Many times over the decades, Western officials and analysts have declared the emergence of "a new Middle East." Such declarations have generally turned out to be premature, but today the people of the region are indeed constructing something new. Whether the transformation will turn out to benefit Middle Eastern publics is uncertain, but no one can doubt that the long-term implications will be profound.
In this roundtable, Emily Landau and I have argued that establishing a chemical-weapon-free zone in the Middle East would make a positive contribution to regional security. Mostafa Elwi Saif has argued that banning chemical weapons makes no sense without banning nuclear weapons as well. Disagreement on a point such as this is no surprise. What's difficult to dispute, I think, is that regional security will remain problematic until governments accept international norms such as the norm that forbids the use of chemical weapons—and until, more broadly, governance in the region is liberalized. Only when nations demonstrate greater respect for representative government, the rule of law, and the integrity of human life can the Middle East's enduring security challenges be addressed.

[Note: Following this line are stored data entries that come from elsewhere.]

First-principles data

When the reaction pyridine → C5H4N* + H* (by C-H scission, on the surface's metal atoms) on bare TiN(100) (1.16 nm² cell, gas at 10 Pa) is calculated with transition-state theory on r2SCAN+rVV10 (remark: this method missed its lab check on sticking probabilities; its electronic state is in doubt), the Arrhenius activation energy referenced to the adsorbed state at 250 °C is 1.22 eV, the log10(A / s⁻¹) for the reaction from the adsorbed state at 250 °C is 14.2, the log10 of the first-order rate constant for reaction of the adsorbed species, in s⁻¹, at 250 °C is 2.5, the log10 kr (reverse reaction, kr in s⁻¹) at 250 °C is 6.9 and the log10 of the reactive uptake coefficient at 250 °C is -3.1.

We ran DD-RSH-CAM on the As_i defect in c-BN (remark: the guest may have taken a host atom's site) and found that its nearest-neighbour As–N distance, charge state +4 is 1.75 Å, its nearest-neighbour As–N distance, charge state +3 is 1.77 Å, its nearest-neighbour As–N distance, charge state +1 is 1.77 Å, its nearest-neighbour As–B distance, charge state 0 is 1.83 Å and its nearest-neighbour As–B distance, charge state -1 is 1.83 Å.

When an O atom (bonded to 2 In and 1 Ga; 4.00 Å from the defect) at interstitial H (charge +1; as a hydroxyl; nearest metals In at 2.6 Å, In at 2.6 Å, Ga at 2.8 Å, In at 2.8 Å and In at 3.2 Å) in non-crystalline In-Ga oxide of metal composition In:Ga = 3:1 is calculated with r2SCAN meta-GGA (remark: not checked against measurements; a learned potential made the glass; includes a lasting rearrangement of the glass; without the cell's charged background, about 0.2 eV higher per unit of positive charge; with the core hole its sign may differ), the O 1s XPS binding energy shift (initial-state approximation) referenced to the mean of all O sites in the defect-free film is 0.43 eV and the defect-induced initial-state shift in the O 1s binding energy of the same atom is 0.10 eV.

We ran HISS + transition-state theory with a kT/h prefactor on threefold-coordinated Si atom bonded to two Si and one O, close to the interface of HfO2/SiO2 on Si(001) (0.5 Å into the Si from interface 4, the lower (001) face of Si against SiO2, total charge +1, reaction: Si-H + H on an anion → bare Si + H2) (remark: one path at one site in one model; the reactants have a lower arrangement; the same calculation in HSE06 missed its lab check) and found that its order of magnitude, log10(k/s⁻¹), of the forward rate with zero-point vibrational energy correction at 125 °C is 2.0 and its order of magnitude, log10(k/s⁻¹), of the forward rate with zero-point vibrational energy correction at 400 °C is 6.7.

We ran rev-vdW-DF2 on Mo(CH3C(CH2)(CH3)N) on the Mo(321) surface and found that its net QTAIM charge on the adsorbate is -1.16 e, its change in work function due to adsorption of one adsorbate per 1.11 nm² is -0.49 eV and its highest harmonic vibrational frequency of the adsorbate is 3006 cm⁻¹.

We ran r2SCAN+rVV10 on HfCl4 adsorbed on a full inhibitor layer of ethanol (bound by EtOH + OH* → C2H5O* + H2O; 5.4 per nm²), less one molecule per cell, on a-Al2O3 slab with 7.2 surface OH per nm² (surface cell area 1.11 nm²) (remark: one patch of a glass that a learned potential made; the slab has a lower form) and found that its minimum interatomic distance between Hf of the adsorbed molecule and O of the inhibitor layer is 2.18 Å, its height of the precursor Hf atom above the topmost heavy atom of the undisturbed layer is 0.0 Å and its net Bader charge of the adsorbed molecule is -0.09 e.

We ran r2SCAN+SOC on RhP3 in Im-3 (r2SCAN structure) (remark: its Fermi surface is small, so slight doping could change this greatly) and found that its G/A (ballistic) across (001) is 0.0279 ×10¹⁵ S/m², its G/A (ballistic) across (110) is 0.0275 ×10¹⁵ S/m² and its G/A (ballistic) across (111) is 0.0278 ×10¹⁵ S/m².

When an O atom (bonded to 4 In; 3.45 Å from the defect) at an O vacancy holding one H (charge -1; as H on metal; the missing O was bonded to 3 In; nearest metals In at 1.5 Å, In at 2.1 Å, In at 2.4 Å, Zn at 2.4 Å and In at 3.6 Å) in amorphous In-Zn oxide (In:Zn = 2:1) is calculated with r2SCAN meta-GGA (remark: such values missed their lab check; a learned potential made the glass; it may ionize in a larger cell; metals trap two of the electrons, and in HSE06 such forms are almost never as stable as charge +1; includes a lasting rearrangement of the glass), the ¹⁷O quadrupolar coupling constant C_Q is -1.69 MHz and the η (EFG) is 0.69.

We ran r2SCAN meta-GGA on C on Si's site next to interstitial Cl in diamond cubic Si in Fd-3m (charge -1, Cs but nearly C3v symmetry, local vibrational mode: the 2nd highest of 3) and found that its ¹²C→¹³C isotope shift of the harmonic frequency for the defect's C atom is -22.4 cm⁻¹ and its ²⁸Si→³⁰Si isotope shift of the harmonic frequency for one Si atom 1.90 Å from the defect's C is -3.1 cm⁻¹.

We ran HSE06 hybrid DFT on V_O in Ru(0001)/a-HfO2/Ru(0001) (amorphous HfO2 region, 7.5 Å away from the last atomic plane of the electrode at interface 1, bonded to 3×Hf, 10.5×10¹³ cm⁻²) (remark: one site in one model; the defect moves or rebonds away from this site; run without spin) and found that its defect charge state in electronic equilibrium with the electrode is 2 e, its electrons donated by the defect to the electrode (Bader) is 0.75 and its shortest Hf···Hf distance across the vacancy site is 3.61 Å.

We ran GGA-PBEsol on strontium-doped ZrO2 in the polar Pca2_1 phase, Sr on 3.12% of cation sites with compensating V_O on 1.56% of O sites ((111) layer strained biaxially by 0%, random alloy modelled by a single Zr31SrO63 SQS, no domain walls, long axis as 1 and polarization direction as 3, fluorite taken as the nonpolar reference) (remark: not checked against measurements) and found that its elastic stiffness C44 is 78 GPa, its elastic stiffness C55 is 76 GPa and its elastic stiffness C66 is 108 GPa.

We ran optB88-vdW//rev-vdW-DF2 on CH3CH2CH2CH/RuAl(100) (Al-terminated) (remark: the same calculation in rev-vdW-DF2 missed its lab check) and found that its E_f (vs. CH4(g), H2(g)) is 2.75 eV.

When the N_Ga defect in GaN (charge +3, spin 1/2, about Cs symmetry, nucleus: Ga with 4 N at 1.94 to 1.96 Å, 4.73 Å from the atom with the most spin, mean of 2 alike) is calculated with PBEsol on HSE06 geometries, the integrated spin magnetization in the atom's Voronoi volume is 0.004 electrons.

We ran LAK ΔSCF on r2SCAN geometries on an O atom (bonded to 3 Al at 1.95 to 2.02 Å and 2 Mo at 2.41 to 2.50 Å; 2.7 Å from the defect's centre; 2.2 Å into the amorphous Al2O3 from the electrode's outer plane) at an O vacancy (1.2 Å outside the electrode's outer plane) in a stack of amorphous Al2O3 between Mo(110) electrodes with 6.2 more O per nm² (remark: atoms' shifts narrowly missed their lab check; one small model of the interface; the stack has a lower, rebuilt form; the shift's zero is unsure by a few tenths of an eV) and found that its O 1s core-level shift relative to the mean binding energy 3 to 5.5 Å from the metal in defect-free amorphous Al2O3 is -1.48 eV.

We ran r2SCAN+rVV10 on a perovskite (SrTiO3)_4 cell with 1 O missing and Zn occupying 1 of the Ti positions (most stable configuration found, fully relaxed, monoclinic Cm, pseudocubic a ≤ b ≤ c) (remark: not checked against measurements; its symmetry isn't settled) and found that its unit-cell edge length a is 3.901 Å, its cell parameter along the b axis is 3.919 Å, its c is 3.937 Å, its cell volume per formula unit is 60.18 Å3, its average cation–anion–cation bond angle between linked octahedra is 169.5 degrees and its maximum angular distortion of the unit cell from 90° is 0.3 degrees.

We ran GGA-PBEsol on ZnS in the B4 (wurtzite) structure (stress-free, single domain) (remark: not checked against measurements) and found that its d33 is 1.9 pm/V, its d31 is -1.3 pm/V, its d15 is -3.5 pm/V and its clamped-film piezoelectric coefficient d33,f along c is 1.13 pm/V.

When CH3N(CH3)CH2C(CH3)O adsorbed on the NiSi (010) facet terminated by nickel and silicon (b axis shortest, c axis longest) is calculated with r2SCAN+rVV10//rev-vdW-DF2 (remark: the same calculation in rev-vdW-DF2 missed its lab check), the ΔE_ads (negative for stable adsorption) is -3.40 eV and the formation energy (gas-phase reference states: CH4, H2O, NH3, H2) is 2.71 eV.

When gaseous OsI2 (name: osmium diiodide) is calculated with r2SCAN-D4//ωB97X-D3(BJ) (remark: not checked against measurements), the IP_vert is 8.29 eV, the adiabatic ionization energy is 8.26 eV and the electron affinity (adiabatic) is 2.84 eV.

When one Sn atom on free-standing monolayer 1H-MoS2 with a vacancy of one Mo and all its six S neighbours is calculated with r2SCAN+rVV10 (remark: not checked against measurements; the empty opening is metastable; the atom falls into the opening, which then holds it; leaving the opening costs more), the ΔE‡ for passage through the sheet, relative to the landing site is 0.00 eV.

When the Zn_Pt defect in Pt is calculated with RPBE (remark: the same calculation in PBEsol missed its lab check), the triply degenerate eigenvalue of the elastic dipole tensor (> 0 for dilatation of the crystal) is -2.4 eV.

When an O atom (neighbours Ga at 1.81 Å (which has 3 O), Ga at 1.86 Å (5 O), Zn at 2.00 Å (4 O); 3.15 Å from the defect) at an O vacancy (charge +1; the missing O was bonded to 2 Ga and 1 Zn; nearest metals Ga at 1.6 Å, Ga at 1.8 Å, Zn at 2.5 Å, Ga at 3.4 Å and Zn at 3.5 Å) in amorphous In-Ga-Zn-O (In:Ga:Zn = 1:3:6) is calculated with LAK on r2SCAN geometries (remark: a learned potential made the glass; this form is never the stable one in HSE06), the spin-up minus spin-down s-electron count in the atomic PAW sphere is 0.002 electrons and the l = 1 projected spin population in the atom's PAW augmentation sphere is 0.063 electrons.

When an O atom (bonded to 3 In and 1 Zn; 2.63 Å from the defect) at an O vacancy (charge 0; the missing O was bonded to 4 In; nearest metals In at 1.9 Å, In at 2.1 Å, In at 2.2 Å, In at 2.4 Å and Zn at 3.5 Å) in non-crystalline In-Zn oxide of metal composition In:Zn = 1:1 is calculated with LAK on r2SCAN geometries (remark: such values missed their lab check; a learned potential made the glass; it may ionize in a larger cell), the ¹⁷O quadrupolar coupling constant C_Q is 2.41 MHz.

When the reaction O-Ru(EtCp)* + O3 → O-Ru(EtCpO3)* (oxidant's insertion; following O-H* + Ru(EtCp)(dmpd) → O-Ru(EtCp)* + Hdmpd; the grafted Ru is bonded to one O and one OH of the surface; dmpd = 2,4-dimethylpentadienyl) on α-cristobalite SiO2(101) surface with a single-silanol density of 4.9 nm⁻² (1.63 nm² supercell) is calculated with rev-vdW-DF2//r2SCAN+rVV10 (remark: not checked against measurements; its electronic state is in doubt; the surface has already gained unpaired spins), the ΔE_ads before reaction (negative if bound) is -1.04 eV.

When the reaction CH3NH2* → CH2NH2* + H* on Al/Ni-terminated NiAl(110) is calculated with optB88-vdW//rev-vdW-DF2 (remark: the same calculation in rev-vdW-DF2 missed its lab check), the reaction barrier measured from the adsorbed reactant is 1.52 eV and the ETS relative to the gas-phase reactant is 0.41 eV.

Syria, my own nation, demonstrates the consequences of failure to pursue such ideals. There, an already brutal civil war has been complicated by the actions of foreign non-state actors such as the militant Shiite group Hezbollah and the radical Sunni organization known as the Islamic State of Iraq and Syria (which was affiliated with Al Qaeda until that group disavowed it in early February). These organizations, though they are rivals in the sectarian sense, have much in common. They adhere to extreme, arbitrary versions of Islam. They espouse ideologies focused on hatred of, and a desire to eliminate, those who do not share their points of view. They reject all notions of human integrity and other people's right to exist peacefully. They exhibit an extraordinary level of savagery. And neither group has displayed any compunction about crossing international borders to kill Syrians. But if it weren't for brutal, repressive regimes such as that of Bashar Al-Assad—regimes that display no respect for the rule of law or for basic humanity—factions like these would not exist.
As the Middle East turns a new page of history, one of its greatest security challenges is to strip radical movements of their legitimacy. Achieving this will require an embrace of liberalism—an embrace of democratization, devolution of power, and respect for basic human values.